While this war was over at the time of MAS*H’s airing, the series did coincide with another one. A very controversial war that was currently underway at the time in Vietnam.
Because of this, the cast of the hit CBS sitcom/drama faced a difficult task. Deliver the laughs and comedy relief written into the show, while maintaining a sense of consideration to the raw emotions that watchers felt towards the Vietnam war.
M*A*S*H Stars Worked On Their Comedic Deliveries – Both On and Off Screen
The storylines surrounding each MAS*H episode were often intense with the war-time topics.
Sometimes the storylines would be so raw, the actors found it difficult working between the drama portions and the comedy portions of an episode.
However, the talented cast worked hard on this balance.
Creating a kinship that made the show a classic.
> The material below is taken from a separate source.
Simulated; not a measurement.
{"formula": "Mn2Ni3Al", "space_group": "P-3m1", "property": "relaxed structure and formation energy", "method": {"name": "r²SCAN", "program": "dft", "known_error": "On magnetic metals in our tests, it missed measured formation enthalpies by 0.08 eV per atom and volumes by 2% on average. Its competing phases and elements may have used any of our builds. Put on one zero, their energies agreed within 0.13 meV per atom in nine of ten, but about one magnetic run in fifty ended in another state."}, "notes": ["A learned potential took the relaxation's first steps, and DFT finished it. No distortion of lower symmetry was looked for, except any that an order of spins or orbitals brings, so the crystal may be unstable against one.", "The hull is built from a list of measured and predicted phases of these elements, in the same method. Most of those were relaxed by a learned potential and then loosely by DFT, which in a few left the potential's cell as it was.", "In our tests the cohesive energies of 22 transition metals missed by 0.4 eV per atom on average, and a compound carries its elements' errors in proportion.", "The states at the Fermi level are averaged over about 0.1 eV.", "A label such as Mn1 counts that element's sites, in the structure's order.", "The formation energy is relative to antiferromagnetic δ-Mn (lower in r²SCAN than its usual form), ferromagnetic fcc Ni and fcc Al.", "Our list of phases has no other structure of this formula, so none was compared.", "r²SCAN can give a metal moments that are too large, or that the real one lacks, and can choose the wrong order.", "r²SCAN's large moments on Mn made several metals' volumes over 5% too large in our tests."], "values": {"formation_energy_eV_per_atom": -0.422, "energy_above_hull_meV_per_atom": 11, "cohesive_energy_eV_per_atom": 4.42, "band_gap_eV": 0.0, "states_at_fermi_level_per_eV_per_atom": 0.72, "unenhanced_sommerfeld_coefficient_mJ_per_K2_per_mol_of_atoms": 1.69, "density_g_per_cm3": 7.14, "volume_Å3_per_atom": 12.12, "magnetic_order": "ferromagnetic", "kind_of_order_is_decided_in_this_method": true, "net_moment_μB_per_formula_unit": 9.6, "dimensions_of_bonding": 3, "is_polar": false, "nearest_neighbours_Å": {"Ni–Al": 2.49, "Mn–Ni": 2.5}, "neighbours": {"Mn1": "8 Ni (6 at 2.51 and 2 at 2.53 Å) and 6 Mn at 2.91 Å", "Mn2": "8 Ni at 2.50 Å and 6 Al at 2.89 Å", "Mn3": "8 Ni (4 at 2.50, 3 at 2.51 and 1 at 2.53 Å), 3 Al at 2.89 Å and 3 Mn at 2.91 Å", "Ni1": "5 Mn (4 at 2.50 and 1 at 2.53 Å), 3 Al at 2.50 Å and 6 Ni (3 at 2.89 and 3 at 2.90 Å)", "Ni2": "4 Al (1 at 2.49 and 3 at 2.51 Å), 4 Mn at 2.50 Å and 6 Ni (3 at 2.88 and 3 at 2.89 Å)", "Ni3": "7 Mn (6 at 2.51 and 1 at 2.53 Å), 1 Al at 2.52 Å and 6 Ni at 2.90 Å", "Al": "8 Ni at 2.49 to 2.52 Å and 6 Mn at 2.89 Å"}, "lowest_mixture_of_other_formulas": [{"formula": "Ni2MnAl", "space_group": "I4/mmm", "share_of_atoms": 0.667, "formation_energy_eV_per_atom": -0.505, "structure_is_by_analogy": true}, {"formula": "MnNi", "space_group": "Pm-3m", "share_of_atoms": 0.333, "formation_energy_eV_per_atom": -0.292, "structure_is_from": "the Materials Project"}], "energy_above_that_mixture_meV_per_atom": 11}, "structure": {"cell": {"a": 4.09, "c": 10.042}, "sites": [["Mn", "1a", 0, 0, 0], ["Mn", "1b", 0, 0, 0.5], ["Mn", "2d", "1/3", "2/3", 0.1688], ["Ni", "2c", 0, 0, 0.2514], ["Ni", "2d", "1/3", "2/3", 0.4179], ["Ni", "2d", "1/3", "2/3", 0.9164], ["Al", "2d", "1/3", "2/3", 0.6657]], "relaxed_in": "r²SCAN", "before_relaxation": {"source": "a calculated one from the Alexandria database", "space_group": "P-3m1", "cell": {"a": 4.101, "c": 10.067}, "sites": [["Mn", "1a", 0, 0, 0], ["Mn", "1b", 0, 0, 0.5], ["Mn", "2d", "1/3", "2/3", 0.1682], ["Ni", "2c", 0, 0, 0.2508], ["Ni", "2d", "1/3", "2/3", 0.4179], ["Ni", "2d", "1/3", "2/3", 0.9173], ["Al", "2d", "1/3", "2/3", 0.6662]]}}, "run_times": {"relaxation_and_ground_state": ["The learned potential PET-OMat, first guess at the structure, which DFT may not use (12 atoms): 13 s on 4 vCPUs (AMD EPYC).", "r²SCAN single point, 9 runs (12 atoms, spin-polarised): from 11 s (72 k-points) to 28 s (243 k-points, light settings) on 4 vCPUs (AMD EPYC), summing to 3.0 min.", "r²SCAN single point, 9 runs (spin-polarised): from 11 s (12 atoms, 576 k-points) to 51 s (48 atoms, 72 k-points, light settings) on 16 vCPUs (AMD EPYC), summing to 3.3 min.", "r²SCAN relaxation, 5 runs (spin-polarised): from 12 s (12 atoms, 243 k-points, 5 steps) to 38 s (24 atoms, 140 k-points, 6 steps) on 16 vCPUs (AMD EPYC), summing to 1.8 min.", "r²SCAN single point with band energies (12 atoms, 576 k-points, bands at 206 k-points, spin-polarised): 26 s on 16 vCPUs (AMD EPYC).", "Together these used 1.7 vCPU-hours."]}}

Their ability to work off one another in the scenes making the comedy timelessly unforgettable.
A feat, notes one of the war dramedy’s stars, that each one of them worked on for the sake of the show.
“We figured out how to relay to one another off-camera by sitting in a circle of chairs and just kidding with one another and laughing together,” notes MAS*H star Alan Alda.
Alda notes that each one of the cast members felt it was important that they each developed an ability to understand the on-camera styles of the other actors.
Thus learning how to work with each other’s delivery methods while filming.
“We had this connection when cameras turned on,” explains Alda. “And it turned our performances into something much more alive than it would have been otherwise.”
Forging A Valuable Connection
According to the M*A*S*H star, it was the actor’s ability to connect with one another that made the show as wonderful as it was.
“It was the essence of the show,” Alda said of the process. “Once we began talking to each other, we quickly got past that experience of sitting in chairs and sharing stories.”
After its premiere in 1972, M*A*S*H became an instant classic. Connecting with audiences during the show’s multiple season run before it finally went off the air in 1983.